Created on 8 Aug 2018 · 20Comments · Source: EpistasisLab/tpot

When running TPOT classifier, when the XGBoost is selected as a final model I get feature_names mismatch: ['f0', 'f1', 'f2', 'f3', 'f4', 'f5', 'f6', 'f7', 'f8', 'f9', 'f10', 'f11', 'f12', 'f13', 'f14', 'f15', 'f16', 'f17', 'f18', 'f19', 'f20', 'f21', 'f22', 'f23', 'f24', 'f25', 'f26', 'f27', 'f28', 'f29', 'f30'] ['Interval90-120_Ratio', 'Interval90-120_OtherRatio', ...] expected f20, f10, f11, f9, f1, f0, f6, f29, f21, f13, f4, f12, f24, f14, f3, f25, f2, f28, f16, f15, f19, f8, f18, f5, f22, f26, f7, f17, f23, f30, f27 in input data training data did not have the following fields: Interval90-120_Ratio, Interval90-120_OtherRatio, ....

Seems there may be a problem with XGBoost when the columns contains certain characters.

Running TPOT==0.9.3, xgboost==0.72 on mac.

question

Source

jaksmid

Most helpful comment

Thanks @ianozsvald , that was it! Now it is working fine.

GinoWoz1 on 9 Sep 2018

👍3 🎉2

All 20 comments

Hmm, what is the exported pipeline?

weixuanfu on 8 Aug 2018

Let me export the pipeline once the error reappears.

But I think it is related to this: https://github.com/dmlc/xgboost/issues/2334
Although the bug was closed, it was concluded with the tip on how to handle such cases.

jaksmid on 9 Aug 2018

@weixuanfu Should this be labeled as question though?
The pipeline can be running for days and crashes in the last step.

jaksmid on 9 Aug 2018

@jaksmid I labeled this one as question for now since there is no clear description of this issue so far. I will relabeled this one if I think this issue is caused by a bug in TPOT. Please let me know the pipeline for some clues about this issue (like, why 'Interval90-120_Ratio' was generated?)

weixuanfu on 9 Aug 2018

@weixuanfu Sorry for not being that clear. I am inserting pandas datadrame with column names consisting of characters from the set {a..zA..Z0..9-_} into fit and predict. Usually, the process goes through without any problem but if the XGBoost is in the final pipeline I get an exception that seems to be related to the set of characters I am using for the column names of the dataframe. I have observed the error several times, let me dump the stacktrace once I observe it once again.

jaksmid on 9 Aug 2018

I think this is the same issue that I have with ELI5 using XGBoost, DataFrame and sklearn: https://github.com/TeamHG-Memex/eli5/issues/256

The above bug links to the xgboost #2334 that you've noted above. With ELI5 I've had to use .values to get a ndarray out of the DataFrame otherwise the PermutationImportance function complains with the same error you note.

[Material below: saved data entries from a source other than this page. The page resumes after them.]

{"compound": "AgNiAlF₆", "space_group": "P3̄1c", "system": "at 600 K", "method": "r²SCAN+U", "median speed (heat carriers along the best direction) [km/s]": 1.6, "median lifetime (heat carriers along the best direction) [ps]": 1.4}
{"compound": "Ba₂SrIn₂As₄", "space_group": "C2/m", "system": "hole carriers", "method": "r²SCAN + spin-orbit coupling", "remark": "The undoped crystal's own electrons and holes change the coefficient by 10 μV/K or more up to 10¹⁸ per cm³ at 600 K and up to 10¹⁹ at 900 K, and the second set's often at heavier doping and lower temperature too. Those values, of which some even have their sign reversed, hang on the gap, and on giving electrons and holes the same relaxation time. r2SCAN usually makes a gap too narrow. HSE06 gives these bands a gap of 0.73 eV", "highest power factor over relaxation time (with a coefficient of at least 100 microvolt per K, 300 K) [×10¹⁰ W/(m K² s)]": 6.9}
{"compound": "La₃AgSnS₇", "space_group": "P6₃", "method": "r2SCAN", "static dielectric constant": 16.5}
{"compound": "Zn₂ScSbO₆", "space_group": "R3", "system": "free carriers (electrons)", "method": "r²SCAN + spin-orbit coupling", "Seebeck coefficient at 900 K (doping 1e+18 per cm³) [μV/K]": -501, "Seebeck coefficient at 900 K (doping 1e+19 per cm³) [μV/K]": -306, "Seebeck coefficient at 900 K (doping 1e+20 per cm³) [μV/K]": -131}
{"compound": "Li4Ba", "space_group": "P63/mmc", "method": "r2SCAN", "plasma energy (a) [eV]": 2.4, "plasma energy (c) [eV]": 3.2}
{"compound": "ZrTi3N4", "space_group": "Cmmm", "method": "r2SCAN", "mean phonon frequency (Zr) [cm-1]": 218, "mean phonon frequency (Ti) [cm-1]": 231, "mean phonon frequency (N) [cm-1]": 511}
{"compound": "CrV₂S₆", "space_group": "P2/c", "system": "at 300 K", "method": "r²SCAN+rVV10", "median speed (heat carriers along the worst direction) [km/s]": 2.0, "median lifetime (heat carriers along the worst direction) [ps]": 39}
{"compound": "Nb₃Al₂C", "space_group": "P4₁32", "system": "at 300 K", "method": "r2SCAN", "cubic forces at classical thermal displacements percent of harmonic": 11, "four phonon percent of heat carrying phonons scattering": 2, "tunnelling percent of conductivity": 1}
{"compound": "BaSr₂As₂", "space_group": "P3̄m1", "method": "r²SCAN+rVV10", "rms displacement along one axis at 298 K (Ba) [Å]": 0.126, "rms displacement along one axis at 298 K (Sr) [Å]": 0.122, "rms displacement along one axis at 298 K (As) [Å]": 0.118}
{"compound": "CsNaHfO₃", "space_group": "Cmcm", "system": "at 300 K", "method": "r2SCAN", "median speed (heat carriers along the worst direction) [km/s]": 1.5, "median lifetime (heat carriers along the worst direction) [ps]": 16}
{"compound": "CdZn2Te3", "space_group": "Cc", "system": "at 300 K", "method": "r²SCAN+rVV10", "frequency below which heat is carried in 100 nm grains (50%) [cm-1]": 39, "frequency below which heat is carried in 100 nm grains (90%) [cm-1]": 94}
{"compound": "Mg₂Rh₅GaB₂", "space_group": "P4/mbm", "method": "r2SCAN", "mean on site force constant (Mg) [N/m]": 93, "mean on site force constant (Rh) [N/m]": 208, "mean on site force constant (Ga) [N/m]": 159, "mean on site force constant (B) [N/m]": 153}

As noted in #2334 I guess this is somewhere in the interface between sklearn and XGBoost, but I don't know where.

ianozsvald on 14 Aug 2018

👍2

I have just run into the same issue as well.

The exported pipeline is the below....

exported_pipeline = make_pipeline(
StackingEstimator(estimator=XGBRegressor(learning_rate=0.01, max_depth=8, min_child_weight=16, n_estimators=100, nthread=1, subsample=0.6000000000000001)),
ExtraTreesRegressor(bootstrap=False, max_features=0.45, min_samples_leaf=1, min_samples_split=10, n_estimators=100)
)

GinoWoz1 on 8 Sep 2018

@GinoWoz1 my guess would be that if you pass in a numpy array (i.e. using df.values) at the start, you won't see this problem, but if you pass in the DataFrame then you get this issue. Could you confirm?

ianozsvald on 8 Sep 2018

Thanks @ianozsvald , that was it! Now it is working fine.

GinoWoz1 on 9 Sep 2018

👍3 🎉2

have the same problem, but .values doesn't work :/

DataCrane on 20 Nov 2018

@DataCrane could you provide a demo to reproduce this issue?

weixuanfu on 20 Nov 2018

I am facing the mismatch problem when making a prediction with a trained XGB model, but not when training the model with the pandas dataframe. (My env: XGBoost 0.81, pandas 0.23.4, scikit-learn 0.20.2, python 3.6, & a Mac anaconda setting)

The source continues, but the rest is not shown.